### TASK REQUIREMENTS
Use the text on Deployer below to answer these questions, and mark each answer with its letter.
(a) Which custom tooling does Deployer replace?
(b) Which standard tool for ssh orchestration is named among the benefits?
(c) What problem does the registry restarter work around?

BEGIN EXTRACT TO READ

---
layout: handbook-page-toc
title: "Deployer"
---

## On this page
{:.no_toc .hidden-md .hidden-lg}

- TOC
{:toc .hidden-md .hidden-lg}

Issue: [`release/framework/40`](https://gitlab.com/gitlab-com/gl-infra/delivery/issues/40)


## Overview

[Deployer](https://ops.gitlab.net/gitlab-com/gl-infra/deployer)
is a replacement of custom tooling [takeoff](https://gitlab.com/gitlab-org/takeoff) which is
currently used to deploy new versions of the omnibus package to GitLab.com.

### Goals

The current deployment tool [takeoff](https://gitlab.com/gitlab-org/takeoff)
was not originally designed with CICD in mind and is not particularly well suited
for deploying to multiple classes of infrastructure in parallel and displaying
output that's easy to read.


The goal of this project is to create new tooling
that is better suited for orchestrated ssh. This new tooling
will not only provide immediate benefit for deployments but also
provide some common libraries and configuration for performing
maintenance that is driven from CICD.

### Benefits

The immediate benefits from this replacement will be the following:

* Use a standard tool (Ansible) that is designed for ssh orchestration
* Common configuration for patches which will ensure that all
  post-deployment patches are applied on new deployments
* Configurable parallel operation across each individual fleet
* Splitting multiple fleets into separate CICD jobs in multiple stages

### Tooling Reuse

The set of libraries and configuration for this project is also helpful for
general maintenance. One example of this is the 
[registry restarter](https://ops.gitlab.net/gitlab-com/gl-infra/registry-restarter) which
utilizes deploy-tooling to initiate a rolling drain and restart of the registry
service to work around a memory leak.

### Deployment and Post deployment patches

Deployer uses the same set of scripts and configuration as the
[GitLab post-deployment patcher](https://gitlab.com/gitlab-org/release/docs/blob/master/general/deploy/post-deployment-patches.md).

END EXTRACT TO READ
BEGIN INFORMATION PROVIDED

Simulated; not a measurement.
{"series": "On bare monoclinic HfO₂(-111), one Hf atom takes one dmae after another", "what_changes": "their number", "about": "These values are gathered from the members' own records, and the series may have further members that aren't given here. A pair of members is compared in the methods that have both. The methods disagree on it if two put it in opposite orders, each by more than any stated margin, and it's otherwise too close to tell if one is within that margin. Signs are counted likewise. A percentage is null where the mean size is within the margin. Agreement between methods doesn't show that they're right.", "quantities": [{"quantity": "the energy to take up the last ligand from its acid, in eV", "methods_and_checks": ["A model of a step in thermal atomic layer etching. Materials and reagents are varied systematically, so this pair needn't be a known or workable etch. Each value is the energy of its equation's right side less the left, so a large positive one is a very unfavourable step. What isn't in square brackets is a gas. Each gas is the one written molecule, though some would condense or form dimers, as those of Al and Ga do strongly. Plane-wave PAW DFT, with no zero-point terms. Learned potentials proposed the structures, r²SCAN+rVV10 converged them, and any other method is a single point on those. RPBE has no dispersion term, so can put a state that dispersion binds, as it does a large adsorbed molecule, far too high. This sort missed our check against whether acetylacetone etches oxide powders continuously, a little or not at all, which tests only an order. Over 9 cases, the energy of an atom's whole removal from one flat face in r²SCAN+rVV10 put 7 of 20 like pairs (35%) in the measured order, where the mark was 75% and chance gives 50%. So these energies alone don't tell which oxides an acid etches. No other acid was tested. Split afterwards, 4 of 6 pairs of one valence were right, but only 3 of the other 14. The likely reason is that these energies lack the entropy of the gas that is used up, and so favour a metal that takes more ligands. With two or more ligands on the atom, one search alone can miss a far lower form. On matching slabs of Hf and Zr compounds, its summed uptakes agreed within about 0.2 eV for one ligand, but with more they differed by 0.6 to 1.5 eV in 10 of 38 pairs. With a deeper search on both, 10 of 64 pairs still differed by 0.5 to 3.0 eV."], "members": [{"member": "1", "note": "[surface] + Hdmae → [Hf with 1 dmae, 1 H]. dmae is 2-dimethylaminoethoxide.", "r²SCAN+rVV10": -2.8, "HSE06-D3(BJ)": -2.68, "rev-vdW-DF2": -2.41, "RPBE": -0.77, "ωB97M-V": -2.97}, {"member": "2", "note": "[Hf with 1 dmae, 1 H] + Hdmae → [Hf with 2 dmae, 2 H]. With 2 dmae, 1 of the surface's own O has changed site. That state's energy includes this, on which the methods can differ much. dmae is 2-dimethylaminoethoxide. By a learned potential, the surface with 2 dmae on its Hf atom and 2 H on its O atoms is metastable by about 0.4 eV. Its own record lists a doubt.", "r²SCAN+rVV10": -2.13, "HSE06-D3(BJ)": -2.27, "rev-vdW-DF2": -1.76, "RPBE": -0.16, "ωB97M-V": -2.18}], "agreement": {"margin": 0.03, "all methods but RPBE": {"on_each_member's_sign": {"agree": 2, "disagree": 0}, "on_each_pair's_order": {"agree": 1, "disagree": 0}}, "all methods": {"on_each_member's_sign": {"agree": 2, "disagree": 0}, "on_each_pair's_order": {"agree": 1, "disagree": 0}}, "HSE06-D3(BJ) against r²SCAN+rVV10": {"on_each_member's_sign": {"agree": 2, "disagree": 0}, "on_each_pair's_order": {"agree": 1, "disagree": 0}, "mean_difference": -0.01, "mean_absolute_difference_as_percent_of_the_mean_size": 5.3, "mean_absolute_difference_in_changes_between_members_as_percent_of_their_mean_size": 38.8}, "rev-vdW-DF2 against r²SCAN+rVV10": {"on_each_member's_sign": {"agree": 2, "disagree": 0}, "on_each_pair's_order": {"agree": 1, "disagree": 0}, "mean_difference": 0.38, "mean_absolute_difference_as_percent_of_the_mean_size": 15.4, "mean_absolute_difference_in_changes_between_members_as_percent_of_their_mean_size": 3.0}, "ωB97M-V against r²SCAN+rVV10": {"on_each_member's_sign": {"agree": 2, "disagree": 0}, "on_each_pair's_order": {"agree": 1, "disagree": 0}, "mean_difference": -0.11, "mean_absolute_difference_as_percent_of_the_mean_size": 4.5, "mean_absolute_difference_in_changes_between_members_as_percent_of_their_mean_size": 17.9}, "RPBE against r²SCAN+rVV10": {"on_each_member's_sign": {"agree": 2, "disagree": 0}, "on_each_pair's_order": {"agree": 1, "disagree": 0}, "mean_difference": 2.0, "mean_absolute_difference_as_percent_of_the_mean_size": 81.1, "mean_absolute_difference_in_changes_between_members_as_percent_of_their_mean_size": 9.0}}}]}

END INFORMATION PROVIDED

### SOLVED EXERCISE
(a) Deployer replaces the custom tooling called takeoff.
(b) The standard tool is Ansible.
(c) The registry restarter works around a memory leak.